VMWare and sound device
 
I am trying to get my sound card to work on vmware, i set the sound card as autodetect but no luck.
I don't know if it helps but all my progs use alsa to play sound? so what do i have to give as the device path for vmware to find my sound card?

Brian1 12-07-2006 05:34 PM

Are you talking about a vmware guest OS using the same model sound card as installed? If so as far as I know the guest OS use a virtual generic sound device and then vmware transfer to the real sound device.

If normal linux sound is fine and the vmware has no sound then maybe you may need to configure a dmix setup for your sound card. Search here for dmix for info.

Brian

NDR008 12-07-2006 06:15 PM

yeah what i meant is that vmware cannot detect a sound card installed on my pc/linux, but in fact sounds works well on linux (my host os).

Isn't the sound card usually something like /dev/dsp or /dev/snd ?? Does suse deal with it differently?

Brian1 12-07-2006 06:31 PM

Have you installed the vmware-tools for the guest OS? If guest tools exist for the OS. Did not say which guest OS you were running. Been a while since setting up a guest OS under vmware host Linux.
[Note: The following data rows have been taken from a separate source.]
O 1.46 12.399 10.216
O 5.686 5.522 10.341
O 11.687 5.845 10.283
O 6.817 12.175 10.305
O 3.79 2.27 10.464
O 8.366 4.458 10.509
O 11.037 2.701 10.64
In 10.493 10.231 10.624
O 6.389 8.867 10.725
In 9.691 6.51 10.751
In 0.553 0.985 10.983
O 3.865 9.988 10.954
In 5.175 0.695 11.125
O 2.448 4.844 11.246
O 6.738 2.184 11.315
Ga 2.812 11.594 11.256
O 12.854 8.164 11.425
O 11.847 0.084 11.597
Ga 7.024 5.14 11.609
O 7.821 6.804 11.632
O 3.846 7.575 11.565
Ga 8.112 12.039 11.658
Ga 2.883 3.14 11.789
Ga 12.435 6.347 12.024
O 3.433 0.069 12.236
Ga 7.615 8.612 12.178
O 8.568 10.327 12.165
Ga 10.653 3.391 12.315
O 1.545 10.596 12.334
O 9.187 0.467 12.449
O 12.245 4.4 12.442
Ga 2.8 6.349 12.4
O 1.381 2.159 12.604
O 10.716 6.642 12.627
O 11.316 10.227 12.564
Ga 4.479 9.1 12.712
Ga 0.045 9.556 12.655
O 6.66 12.985 12.705
Ga 7.742 1.661 12.817
O 8.97 3.314 12.939

A periodic cell (Ga48HIn24O107, net moment 1 μB), relaxed in r2SCAN:
180
Lattice="13.0356 0 0 0 13.0356 0 0 0 13.0356" pbc="T T T"
Ga 10.931 0.564 0.099
O 1.13 6.417 0.067
O 3.928 2.778 0.162
O 6.501 4.667 0.244
Ga 0.061 3.241 0.342
O 11.482 2.325 0.358
O 6.173 8.652 0.444
O 4.358 10.814 0.465
O 3.884 5.629 0.683
O 8.788 8.279 0.768
Ga 9.985 9.785 0.755
In 2.828 1.067 0.934
O 3.261 8.428 0.948
Ga 4.859 4.107 1.01
Ga 7.975 4.055 1.268
In 2.386 10.408 1.288
In 5.699 12.202 1.304
O 7.219 2.315 1.397
O 0.491 9.41 1.442
In 10.32 6.899 1.621
O 10.954 12.679 1.69
O 0.903 4.006 1.763
Ga 0.938 5.897 1.819
O 8.863 10.799 1.802
O 1.526 12.509 1.754
O 9.126 5.237 2.066
In 7.371 9.263 2.087
In 4.159 7.057 2.219
O 10.887 8.877 2.174
O 4.379 0.381 2.304
O 12.246 6.197 2.32
O 7.557 13.023 2.514
Ga 9.337 12.396 2.621
O 4.768 3.785 2.803
O 6.095 10.787 2.829
In 12.776 12.834 2.838
O 2.257 1.833 2.887
O 5.942 6.177 3.028
O 2.297 6.316 2.987
Ga 12.487 9.255 2.973
O 12.482 1.825 3.075
Ga 7.707 1.836 3.167
O 2.956 10.678 3.307
Ga 0.902 3.04 3.4
O 7.527 3.774 3.423
O 9.549 1.591 3.545
O 4.91 8.418 3.62
In 2.794 12.722 3.573
O 12.598 10.949 3.733
Ga 4.594 10.153 3.818
O 7.816 8.358 3.888
Ga 8.822 5.132 3.967
O 10.006 6.713 4.04
Ga 11.109 2.567 4.135
Ga 5.923 4.622 4.117
In 3.867 2.499 4.168
O 12.576 3.938 4.443
In 12.048 6.134 4.403
Ga 6.287 7.4 4.441
O 12.914 8.113 4.361
In 6.901 12.035 4.426
O 9.339 12.168 4.462
O 2.198 3.763 4.708
Ga 2.615 5.581 4.668
O 7.145 1.027 4.833
O 10.012 3.994 4.842
O 0.997 12.873 4.813
Ga 9.365 8.235 4.898
O 3.533 0.714 5.224
O 7.366 5.818 5.166
O 4.274 6.017 5.236
O 5.117 11.1 5.302
O 5.384 3.321 5.373
O 10.509 9.596 5.382
Ga 0.444 11.183 5.356
Ga 9.245 0.845 5.496
O 1.091 6.107 5.588
O 11.083 1.392 5.667
O 7.621 10.503 5.664
O 1.598 9.833 5.807
Ga 0.989 7.998 5.909
Ga 9.376 10.986 6.022
O 5.909 8.137 6.19
Ga 1.959 0.796 6.307
In 0.288 4.25 6.445
O 11.587 5.657 6.396
In 6.488 2.072 6.604
O 8.597 2.316 6.562
Ga 6.066 9.986 6.606
O 0.67 2.088 6.673
Ga 9.815 3.671 6.692
O 8.999 7.618 6.674
O 2.812 7.914 6.743
O 12.374 11.249 6.822
Ga 4.477 7.052 6.862
O 9.219 12.618 6.936
Ga 7.519 6.216 7.066
Ga 12.035 1.517 7.238
Ga 11.475 9.67 7.233
O 2.075 12.154 7.249
O 12.654 8.216 7.278
Ga 2.77 9.734 7.268
O 6.16 0.14 7.428
O 9.009 5.11 7.511
O 5.733 5.709 7.479
Ga 10.381 6.462 7.47
O 3.251 1.515 7.585
O 11.402 3.264 7.693
O 4.462 10.438 7.7
In 4.159 12.638 7.711
O 9.749 10.088 7.782
O 7.084 10.171 8.266
O 0.746 4.914 8.357
Ga 8.508 8.825 8.385
O 6.191 2.964 8.526
In 7.884 12.446 8.501
O 3.447 4.321 8.565
O 7.473 7.29 8.65
In 0.495 11.56 8.63
O 12.16 0.452 8.74
Ga 5.285 4.528 8.8
O 4.519 7.853 8.783
Ga 2.791 2.55 8.941
O 1.891 9.647 8.919
O 8.625 1.332 9.278
O 12.108 10.04 9.252
Ga 2.182 5.354 9.416
In 0.096 8.11 9.362
In 12.315 4.11 9.591
O 1.898 7.1 9.711
In 5.513 10.514 9.743
O 1.13 2.717 9.795
Ga 7.552 2.698 9.794
Ga 5.997 7.318 9.775
O 4.218 12.307 9.797
O 9.598 8.434 9.929
In 10.445 0.701 10.034
Ga 3.155 8.46 9.965
O 12.056 6.223 10.135
O 9.428 11.899 10.13
O 1.443 12.476 10.207
O 8.034 4.348 10.291
O 6.794 12.128 10.305
O 3.814 2.259 10.445
O 5.562 5.566 10.357
O 11.288 2.584 10.588
In 10.488 10.182 10.605
In 0.38 1.082 10.819
In 9.83 6.541 10.797
O 6.343 8.84 10.792
H 10.128 4.754 11.022
O 3.805 10.011 10.954
In 5.163 0.64 11.109
O 2.48 4.856 11.233
Ga 2.775 11.649 11.237
O 6.666 2.093 11.336
Ga 6.981 5.122 11.54
O 3.864 7.598 11.537
O 0.023 8.279 11.476
O 11.819 0.035 11.617
O 7.887 6.753 11.63
Ga 2.849 3.116 11.741
Ga 8.105 11.973 11.655
Ga 12.594 6.481 12.022
Ga 10.62 3.542 12.103
O 8.583 10.217 12.091
O 12.371 4.478 12.2
Ga 7.579 8.518 12.23
O 3.484 0.037 12.266
O 9.198 0.458 12.387
Ga 2.858 6.349 12.386
O 1.545 10.718 12.376
O 1.349 2.143 12.543
O 10.893 6.845 12.645
O 11.302 10.231 12.556
Ga 4.487 9.086 12.699
Ga 0.06 9.66 12.678
O 6.718 12.912 12.721
Ga 7.751 1.628 12.796
O 8.945 3.278 12.833

Relaxed structures from a DFT study of these cases:
- N on Si's site with added H near the interface of SiO2 on Si(001)
- N on Si's site near the interface of SiO2 on Si(001)

They can include metastable forms and reference structures, such as a clean host or a free molecule. Learned potentials proposed many of the starting structures, and made any amorphous part.

A periodic cell (H6NO86Si165, charge +1), relaxed in r2SCAN:
258
Lattice="12.1738 0 0 0 12.1738 0 -0.3008 0.1299 29.8115" pbc="T T T"
O 0.978 8.335 0.011
O 5.99 6.076 0.116
Si 9.377 11.259 0.108
O 3.831 1.393 0.227
Si 2.475 8.956 0.407
Si 2.279 0.93 0.545
O 10.436 10.1 0.482
Si 4.5 5.556 0.642
Si 11.736 7.685 0.631
Si 7.133 10.573 0.633
Si 5.31 1.928 0.707
Si 11.927 3.915 0.737
Si 7.48 6.622 0.677
Si 9.579 3.29 0.897
O 9.891 0.31 1.021
Si 2.342 10.988 1.691
Si 3.535 7.346 1.828
Si 6.134 0.085 1.934
Si 7.225 8.598 1.94
Si 10.923 9.442 1.926
Si 1.131 2.439 1.956
Si 8.433 4.971 2.043
Si 12.117 5.877 1.984
Si 4.839 3.742 2.08
Si 9.678 1.402 2.224
Si 5.345 8.016 3.245
Si 0.531 10.426 3.17
Si 4.195 11.566 3.158
Si 2.935 3.145 3.322
Si 1.78 6.649 3.261
Si 9.059 9.11 3.341
Si 7.822 0.699 3.445
Si 6.661 4.291 3.419
Si 10.267 5.563 3.391
Si 11.598 1.788 3.457
Si 1.142 8.557 4.546
Si 3.559 1.225 4.572
Si 6.013 6.188 4.65
Si 4.779 9.808 4.64
Si 10.895 3.688 4.7
Si 2.379 4.925 4.725
Si 8.468 10.98 4.688
Si -0.033 12.117 4.734
Si 7.223 2.491 4.803
Si 9.675 7.353 4.762
Si 1.792 0.618 6.032
Si 5.343 1.843 6.029
Si 4.217 5.536 6.04
Si 11.54 7.982 6.027
Si 2.948 9.167 5.974
Si 6.625 10.373 6.028
Si 9.085 3.084 6.09
Si 0.538 4.314 6.055
Si 7.826 6.743 6.065
Si 10.282 11.581 6.076
Si 9.698 1.263 7.435
Si 1.154 2.466 7.384
Si 4.783 3.686 7.389
Si 8.458 4.918 7.425
Si -0.057 6.145 7.398
Si 3.582 7.363 7.375
Si 7.254 8.562 7.427
Si 10.895 9.763 7.43
Si 2.368 10.969 7.389
Si 6.008 12.201 7.384
Si 7.838 0.649 8.742
Si 6.619 4.27 8.749
Si 4.18 11.593 8.747
Si 11.522 1.906 8.798
Si 2.965 3.084 8.754
Si 10.298 5.531 8.773
Si 1.772 6.74 8.75
Si 5.411 7.947 8.752
Si 9.089 9.134 8.82
Si 0.538 10.404 8.77
Si -0.069 0.064 10.127
Si 3.571 1.252 10.109
Si 7.243 2.468 10.119
Si 2.373 4.914 10.116
Si 6.044 6.119 10.105
Si 1.123 8.548 10.1
Si 4.838 9.779 10.096
Si 8.456 11.006 10.104
As 10.116 7.191 9.096
As 1.47 10.125 9.118
As 7.389 10.172 9.087
Ga 2.831 2.792 10.531
Ga 8.771 2.805 10.535
In -0.137 -0.146 10.579
In 5.811 -0.148 10.617
In -0.166 5.687 10.563
In 5.757 5.719 10.599
Ga 2.823 8.607 10.562
Ga 8.745 8.696 10.566
As 1.429 1.384 12.001
As 7.404 1.398 12.031
As 1.406 7.161 12.017
As 7.347 7.223 12.016
As 4.232 10.044 12.004
As 4.168 4.229 12.064
As 10.12 4.201 12.058
As 10.123 10.152 12.055
Ga 2.833 -0.162 13.312
Ga 8.692 5.704 13.416
Ga 8.797 -0.03 13.495
Ga 2.71 5.66 13.498
In -0.151 8.641 13.524
In -0.134 2.781 13.615
In 5.825 2.828 13.571
In 5.79 8.628 13.613
As 4.161 1.248 14.807
As 1.456 10.248 14.822
As 4.042 7.111 14.947
As 10.002 7.135 14.887
As 7.437 10.264 14.902
As 7.334 4.417 15.063
As 10.156 1.337 15.155
As 1.405 4.247 15.153
Ga 8.811 8.778 16.326
Ga 2.868 8.854 16.282
In 5.647 -0.205 16.369
Ga 2.786 2.518 16.426
Ga 8.719 2.933 16.475
In 11.542 5.779 16.505
In -0.062 -0.236 16.616
In 5.535 5.711 16.595
As 0.766 7.976 17.5
As 6.59 7.976 17.512
H 8.433 0.33 17.738
As 2.139 0.569 17.805
As 7.324 1.365 17.754
As 4.556 3.507 17.787
As 10.671 9.469 17.927
As 4.693 9.604 17.862
As 9.98 4.506 18.25
H 1.103 7.697 18.951
Al 2.974 3.966 19.449
O 9.559 -0.247 19.744
O 1.37 4.664 19.765
O 6.85 5.907 19.837
Al -0.192 3.728 19.879
Al 6.886 7.846 19.911
O -0.027 1.938 19.977
Al 8.607 5.718 19.973
Al 1.547 1.027 20.103
Al 7.436 1.74 20.181
O 6.902 9.611 20.212
O 4.469 0.354 20.319
O 8.749 7.493 20.387
Al 10.366 1.039 20.499
O 9.105 2.328 20.517
Al 8.285 10.675 20.526
O 3.78 5.176 20.57
Al 5.572 10.814 20.607
Al 4.48 1.971 20.737
O 2.714 2.511 20.685
O 6.075 2.799 20.693
O 7.072 0.169 20.933
Al 5.438 5.753 20.875
Al 2.082 5.85 21.056
O 5.407 7.514 21.089
O 1.121 -0.148 21.309
O 2.577 7.521 21.451
O 11.12 3.844 21.606
O 8.714 4.956 21.6
O 0.339 6.381 21.624
Al 9.804 8.259 21.65
O -0.351 8.877 21.892
O 9.103 9.889 21.883
Al 9.298 3.316 22.007
Al 4.099 8.308 22.019
O 4.671 10.031 22.007
O 10.477 0.733 22.278
Al 6.152 3.329 22.444
O 6.208 5.128 22.4
Al 0.608 10.383 22.398
O 4.402 2.644 22.489
O 1.952 4.76 22.502
Al 1.02 7.817 22.464
O 7.757 2.546 22.636
Al 0.153 4.978 22.647
Al 2.69 3.189 22.662
Al 7.885 5.896 22.908
O 9.227 7.174 22.96
O 1.845 9.358 23.112
Al 9.701 10.87 23.23
Al 11.389 1.855 23.314
O 1.222 2.43 23.274
Al 4.739 10.966 23.569
O 10.05 2.977 23.664
O 4.062 7.717 23.731
O 5.857 0.726 23.772
O 11.378 10.759 23.853
O 8.433 0.05 24.015
Al 7.421 1.502 24.026
O 3.498 0.506 24.096
O 7.053 7.07 24.209
O 1.196 7.205 24.162
O 6.097 3.138 24.303
O 11.39 5.142 24.329
Al 4.602 1.938 24.413
O 8.271 4.86 24.38
O 6.068 9.979 24.351
O 8.991 9.47 24.511
O 3.211 3.321 24.586
Al 8.751 7.751 24.571
Al 2.534 8.516 24.593
Al 5.369 7.193 24.777
Al 9.904 4.269 24.874
O 3.698 9.96 24.864
Al 7.639 10.474 24.924
O -0.036 1.451 25.007
Al 1.525 2.448 25.143
Al 6.644 4.616 25.097
O 5.097 5.485 25.248
Al -0.143 -0.232 25.412
Al 0.819 5.917 25.406
Al 2.978 -0.281 25.656
O 7.843 1.66 25.836
Al 3.594 4.624 25.796
O 9.554 7.028 25.888
O 2.514 5.953 25.992
Al 5.261 9.853 25.977
O 1.313 10.805 26.045
O 1.017 3.836 26.138
O 2.438 1.353 26.216
O 4.914 1.978 26.246
O 5.288 8.093 26.315
O 2.148 8.447 26.349
O 9.816 3.449 26.429
O 10.32 0.086 26.503
Al 9.472 1.679 26.606
O 7.04 10.304 26.565
Al 6.512 2.338 26.792
O 6.763 4.098 26.754
O 4.372 11.138 26.853
O 0.242 6.622 27.045
Al 10.517 7.62 27.168
O 11.128 9.282 27.271
O 3.501 3.865 27.443
Al 1.112 9.57 27.393
Al 3.485 2.052 27.479
Al 2.213 7.006 27.502
Al 1.128 3.688 27.908
Al 10.574 10.852 27.997
Al 5.216 7.633 28.052
Al 7.62 10.082 28.225
Al 9.662 3.721 28.298
O 3.848 6.548 28.319
O 9.319 1.955 28.371
Al 6.726 4.83 28.357
O 6.579 6.574 28.408
O 8.281 8.52 28.355
O 1.784 2.126 28.493
O 6.826 2.104 28.486
O 11.344 4.155 28.53
O 0.371 11.129 28.536
Al 4.715 11.253 28.606
O 8.433 4.92 28.739
O 1.715 5.298 28.653
O 10.21 6.821 28.719
O 1.772 8.446 28.695
O 8.993 11.15 28.706
O 4.707 9.183 28.762
O 4.393 1.356 28.875
Al -0.093 5.867 28.897
Al 3.609 4.878 29.016
Al 8.369 6.896 29.02
O 6.497 11.242 28.984
O 2.939 11.029 29.128
Al 7.939 0.852 29.206
Al 1.567 0.489 29.279
O 5.379 4.162 29.273
Al 3.079 9.284 29.586
Al 5.551 2.402 29.746
H 9.547 9.4 30.445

Haven't needed a new guest for about 3 years.

As far as I know all linux distro use the device block /dev/dsp for main sound output.

Now the guest OS will not not see the real sound card on the machine. The guest is running in a virtual machine enviroment and only sees that the virtual bios and hardware that is defined.

Brian

Electro 12-08-2006 01:22 AM

From VMware manual,
Quote:

VMware Server provides a sound device compatible with the Creative Technology Sound Blaster Audio API adapter and supports sound in Windows 95, Windows 98, Windows Me, Windows NT, Windows 2000, Windows XP, Windows Server 2003, and Linux guest operating systems. The VMware Server sound device is disabled by default and must be installed using the virtual machine settings editor (VM > Settings).
Sound support includes PCM (pulse code modulation) output, and input. For example, you can play .wav files, MP3 audio, and Real Media audio. MIDI output from Windows guests is supported through the Windows software synthesizer. MIDI input is not supported, and no MIDI support is available for Linux guests.
Windows 2000, Windows XP, and most recent Linux distributions automatically detect the sound device and install appropriate drivers for it.
The same goes true for Workstation and Player.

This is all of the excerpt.